How the Danes came up the Channel a Thousand Years Ago
The image shows a view off Peveril Ridge, Swanage, AD 877. The painting is an imaginative Victorian reconstruction based on an account in the Anglo-Saxon Chronicle of a naval battle between Alfred the Great and the Danish fleet of King Guthrum. The Danes were seeking to invade at Swanage but were foiled when their fleet of 120 ships was wrecked and sank off Peveril Ridge. Bone has created a lively view with the figures depicting ordinary people, old and young, male and female; people with whom the viewer could empathise. Bone has demonstrated how history could be made relevant to his time and appeal to a contemporary audience.
The Russell-Cotes has two of his tapestry designs and a pencil portrait study of King Arthur and several local topographical sketches.

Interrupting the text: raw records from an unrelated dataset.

Relaxed structures: P42/mnm MgF2(110) on Fm-3m LiF(100)

2 cells of MgF2(110) on 5 of LiF(100), with [1-10] along [01-3]; the film is strained by +3.6% and −3.3% in the plane and −0.7% along its normal. The learned potential PET-MAD placed the film on the substrate, for up to three pairs of terminations. DFT then relaxed up to 6 Å on each side of the interface, with the rest of the substrate held and the rest of the film rigid, and the same atoms of each slab alone.

The interface (93 F, 45 Li and 24 Mg atoms), relaxed in r2SCAN+rVV10:
162
Lattice="2.8046 5.6093 0 -5.6093 2.8046 0 0 0 50.4" pbc="T T F"
F -1.398 1.402 7.014
F -4.202 4.207 7.014
F -1.398 4.207 7.014
F 1.407 4.207 7.014
F -1.398 7.011 7.014
Li -2.803 2.803 7.097
Li 0.001 2.803 7.097
Li -2.803 5.607 7.097
Li 0.001 5.607 7.097
Li -2.803 8.412 7.097
Li -1.398 1.404 9.03
F -5.607 2.804 9.041
F -2.802 2.804 9.041
F 0.003 2.804 9.041
Li -4.203 4.209 9.03
Li -1.398 4.209 9.03
Li 1.407 4.209 9.03
F -2.802 5.609 9.041
F 0.003 5.609 9.041
Li -1.398 7.013 9.03
Li 0 0 11.03
F -1.402 1.402 11.03
Li -2.805 2.805 11.03
Li 0 2.805 11.03
F -4.207 4.207 11.03
F -1.402 4.207 11.03
F 1.402 4.207 11.03
Li -2.805 5.609 11.03
Li 0 5.609 11.03
F -1.402 7.012 11.03
F 0 0 13.013
Li -1.402 1.402 13.013
F -2.805 2.805 13.013
F 0 2.805 13.013
Li -4.207 4.207 13.013
Li -1.402 4.207 13.013
Li 1.402 4.207 13.013
F -2.805 5.609 13.013
F 0 5.609 13.013
Li -1.402 7.012 13.013
Li 0 0 14.996
F -1.402 1.402 14.996
Li -2.805 2.805 14.996
Li 0 2.805 14.996
F -4.207 4.207 14.996
F -1.402 4.207 14.996
F 1.402 4.207 14.996
Li -2.805 5.609 14.996
Li 0 5.609 14.996
F -1.402 7.012 14.996
F 0 0 16.98
Li -1.402 1.402 16.98
F -2.805 2.805 16.98
F 0 2.805 16.98
Li -4.207 4.207 16.98
Li -1.402 4.207 16.98
Li 1.402 4.207 16.98
F -2.805 5.609 16.98
F 0 5.609 16.98
Li -1.402 7.012 16.98
F -1.407 1.409 18.974
Li -2.806 2.794 18.968
Li -0.001 2.806 18.969
F -4.2 4.212 18.952
F -1.409 4.206 18.952
F 1.407 4.203 18.974
Li -2.806 5.623 18.97
Li 0.005 5.615 18.977
Li 2.797 5.607 18.977
F -1.403 7.013 18.975
F -5.57 2.83 20.939
Li -4.199 4.207 20.86
Li -1.413 4.21 20.86
F -0.042 5.59 20.941
Li -1.397 1.402 20.988
F 0.001 2.809 20.97
F -2.787 2.867 21.018
Li 1.391 4.217 20.988
F -2.824 5.552 21.027
Li -1.401 7.016 20.982
F -1.289 1.38 22.849
F -1.406 7.016 22.825
F 1.294 4.247 22.852
Li -0.001 2.813 23.064
Li 2.734 5.55 23.068
Li 0.064 5.675 23.08
Li -2.883 5.841 23.217
Li -2.722 2.561 23.264
F -1.407 3.856 23.825
F -4.199 4.596 23.831
F -0.029 6.267 24.826
F -2.762 7.852 24.831
F -0.61 1.799 25.886
F -3.258 3.106 25.901
Mg -1.352 3.65 25.868
F 0.617 3.89 25.869
Mg -4.25 4.838 25.864
F -2.342 5.381 25.88
Mg 1.406 5.649 26.023
Mg -1.402 7.05 26.027
F -0.024 6.296 27.289
F -2.779 7.799 27.291
F -1.375 3.599 27.876
F -4.223 4.903 27.875
F -0.863 1.149 29.2
F -3.639 2.537 29.2
Mg 0.005 2.848 29.167
Mg -2.8 4.251 29.171
F 0.872 4.547 29.207
F -1.961 5.964 29.206
Mg -0.003 6.339 29.224
Mg -2.793 7.77 29.225
F -1.397 3.55 30.466
F -4.202 4.952 30.466
F 0.004 6.354 31.16
F -2.801 7.756 31.16
F -0.545 1.754 32.422
F -3.35 3.156 32.422
Mg -1.398 3.55 32.422
F 0.554 3.944 32.422
Mg -4.202 4.953 32.422
F -2.251 5.346 32.422
Mg 1.407 5.654 32.422
Mg -1.398 7.056 32.422
F 0.005 6.354 33.685
F -2.8 7.757 33.685
F -1.399 3.55 34.379
F -4.203 4.952 34.379
F -0.848 1.139 35.641
F -3.653 2.542 35.641
Mg 0.004 2.849 35.641
Mg -2.8 4.251 35.641
F 0.857 4.558 35.641
F -1.948 5.961 35.641
Mg 0.004 6.355 35.641
Mg -2.8 7.757 35.641
F -1.397 3.55 36.904
F -4.202 4.952 36.904
F 0.004 6.354 37.598
F -2.801 7.756 37.598
Mg 1.407 5.653 38.824
Mg -1.398 7.056 38.824
F -0.547 1.747 38.866
F -3.352 3.15 38.866
Mg -1.399 3.549 38.912
F 0.555 3.95 38.874
Mg -4.204 4.951 38.912
F -2.25 5.352 38.874
F 0.008 6.36 40.107
F -2.797 7.762 40.107
F -1.402 3.542 40.876
F -4.207 4.944 40.876
Mg 0.004 6.353 42.007
Mg -2.8 7.755 42.007
F -0.869 1.099 42.234
F -3.674 2.501 42.234
F 0.877 4.593 42.205
F -1.927 5.995 42.205
Mg 0.006 2.846 42.291
Mg -2.799 4.248 42.291
F -1.388 3.562 43.408
F -4.192 4.965 43.408

The strained slab of P42/mnm MgF2(110) alone (48 F and 24 Mg atoms), relaxed in r2SCAN+rVV10:
72
Lattice="2.8046 5.6093 0 -5.6093 2.8046 0 0 0 32" pbc="T T F"
F 0.049 6.451 6.626
F -2.751 7.861 6.627
F 0.534 3.908 7.704
F -2.275 5.312 7.704
Mg 1.409 5.664 7.725
Mg -1.395 7.067 7.725
F -0.528 1.794 7.929
F -3.328 3.195 7.929
Mg -1.394 3.562 8.014
Mg -4.201 4.96 8.014
F -0.031 6.288 9.15
F -2.833 7.694 9.15
F -1.372 3.605 9.919
F -4.178 5.005 9.918
F -0.843 1.158 11.122
F -3.647 2.56 11.122
Mg 0.005 6.358 11.113
Mg -2.8 7.761 11.112
Mg 0.01 2.863 11.201
Mg -2.794 4.266 11.201
F 0.862 4.567 11.187
F -1.943 5.969 11.187
F -1.397 3.555 12.429
F -4.201 4.957 12.429
F 0.004 6.359 13.123
F -2.8 7.761 13.123
F -0.545 1.759 14.386
F -3.349 3.161 14.386
Mg -1.397 3.555 14.386
F 0.555 3.949 14.386
Mg -4.202 4.957 14.386
F -2.25 5.351 14.386
Mg 1.407 5.658 14.386
Mg -1.397 7.061 14.386
F 0.005 6.359 15.649
F -2.799 7.762 15.649
F -1.398 3.554 16.343
F -4.203 4.957 16.343
F -0.848 1.144 17.605
F -3.652 2.546 17.605
Mg 0.005 2.854 17.605
Mg -2.8 4.256 17.605
F 0.858 4.563 17.605
F -1.947 5.965 17.605
Mg 0.005 6.36 17.605
Mg -2.8 7.762 17.605
F -1.397 3.555 18.868
F -4.201 4.957 18.868
F 0.004 6.359 19.562
F -2.8 7.761 19.562
F -0.547 1.752 20.83
F -3.351 3.154 20.83
F 0.555 3.954 20.838
F -2.249 5.357 20.838
Mg 1.407 5.658 20.788
Mg -1.397 7.061 20.788
Mg -1.399 3.554 20.876
Mg -4.203 4.956 20.876
F 0.008 6.365 22.071
F -2.796 7.767 22.071
F -1.402 3.546 22.84
F -4.206 4.949 22.84
Mg 0.005 6.357 23.971
Mg -2.8 7.76 23.971
F -0.868 1.104 24.198
F -3.673 2.506 24.198
F 0.878 4.598 24.169
F -1.927 6 24.169
Mg 0.007 2.851 24.255
Mg -2.798 4.253 24.255
F -1.387 3.567 25.372
F -4.192 4.969 25.372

Herbert Bone was a painter of genre, flowers and literary subjects and designer of tapestries. He was recommended by John Everett Millais to the Royal Tapestry Manufactory in Windsor to design scenes from the life of Kings Arthur and Alfred for Prince Leopold Duke of Albany. Bone had already studied tapestry technique at the Académie des Beaux-Arts in Antwerp. Bone also worked for William Morris, was a prolific book and magazine illustrator and taught and prepared students for the Royal Academy Schools. He specialised in stencil tints and was a long-time member of the Art Workers Guild and Arts and Crafts Society.